Zaheer Abbas | White Star
In the mould of the greats of the golden era, Zaheer Abbas was a stylish, elegant batsman. In full flow, he was a sight for sore eyes. His avarice for runs matched that of the Aussie legend, and fans in the subcontinent were quick to dub him as the Asian Bradman.
There was not so much a touch of arrogance about Zaheer’s batting but an almost lyrical fluency that is simply unforgettable. His strength was precision and timing. He could go on to the back or front foot with equal facility, an occasion doing both in the course of one stroke to send the ball crashing to the fence. A high backlift gave him a touch of elegance, and combined with powerful and supple wrists, he scored a very high proportion of his runs in boundaries. When the going was good, he was a maestro at work, leaving connoisseurs awestruck all over the globe.
Zaheer’s first big score, 274, came at Edgbaston, England, in only his second test. With that effort, he proved all those pundits wrong who felt that his technique and high backlift would make him suspect against the seaming ball. Such was his complete mastery in that knock, so profound his concentration, that he never seemed like getting out. Eventually, sheer exhaustion got the better of him of after nine hours and 10 minutes.

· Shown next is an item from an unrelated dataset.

DFT results

| Compound | Theory | Remark | Result |
|---|---|---|---|
| Fd3̄m ScNi₂(111) on P6/mmm TaB₂(101̄1) | r2SCAN+rVV10 | - | ideal work of separation 4.17 J/m²; shortest interatomic distance across the interface 2.04 angstrom; contact potential difference 0.32 eV |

The English counties immediately lined up to recruit this bespectacled, lean and wiry youth. In the end Zaheer opted for Gloucestershire, not a very fashionable choice but one which he never regretted. He never switched to another county, playing for Gloucester right to the end and piling in the runs year in and year out. A thousand per season became almost routine, but in 1976 and 1981 he outdid even himself by accumulating a staggering 2,544 and 2,305 runs respectively.
The only Asian to date to make a century of centuries in first classcricket, he really did have a Bradmanesque appetite for runs.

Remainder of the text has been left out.